After being removed last week, tents belonging to the unhoused have returned along a railway line running through Peterborough, Ont.
Last week the City of Peterborough and Canadian Pacific Railway police removed eight tents pitched near the train tracks on the outskirts of the downtown.
City councillor Keith Riel says an agreement between the city and the railway enabled the city to help move people tenting near the city’s 50 modular bridge housing units.
However, the tents returned this week, said Riel, co-chair of the city’s housing portfolio.
Riel notes the tents are pitched on right-of-way CP property, not the city’s land.
“That is the frustration and that’s what’s happening now is because of the weather, people have decided that they will go tenting as opposed to using our shelter system,” Riel said on Tuesday.

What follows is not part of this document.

Relaxed surfaces of Mn5Ga2N (Cmmm)

Miller indices refer to the conventional cell with roughly a = 4.0 Å, b = 26.2 Å, c = 3.9 Å. A slab's termination, or an adsorbate's site, needn't be the most stable one. Unless it was free, the lattice is the bulk crystal's, which may come from another functional.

The modular housing units replaced a tent encampment at the Rehil Parking lot on Wolfe Street, near the railway line.
Riel says some of the individuals in the tents are now hindering efforts to help those in the modular housing community.
“They seem to migrate across and hang around and certainly it’s having an effect on our modulars, our community as a whole and the neighbourhood as well,” he said. “So it’s something we’re going to have to work through.”
CP Rail did not respond to requests for an interview.
Since August 2019, the city has a bylaw which prohibits tenting on municipal properties — a response to numerous tents pitched at Victoria Park in the downtown. Peterborough County followed suit as owners of the park.
A brief repreive of the municipal bylaw was in place last fall during construction of the modular homes.
Global News Peterborough spoke with two individuals who live in the tents. Both said they were served warnings last week. However, they say after living in the city for more than a year — and with nowhere to go — they feel this is “their home.”
Riel says municipal enforcement will be in contact with CP Rail to have the tents removed again.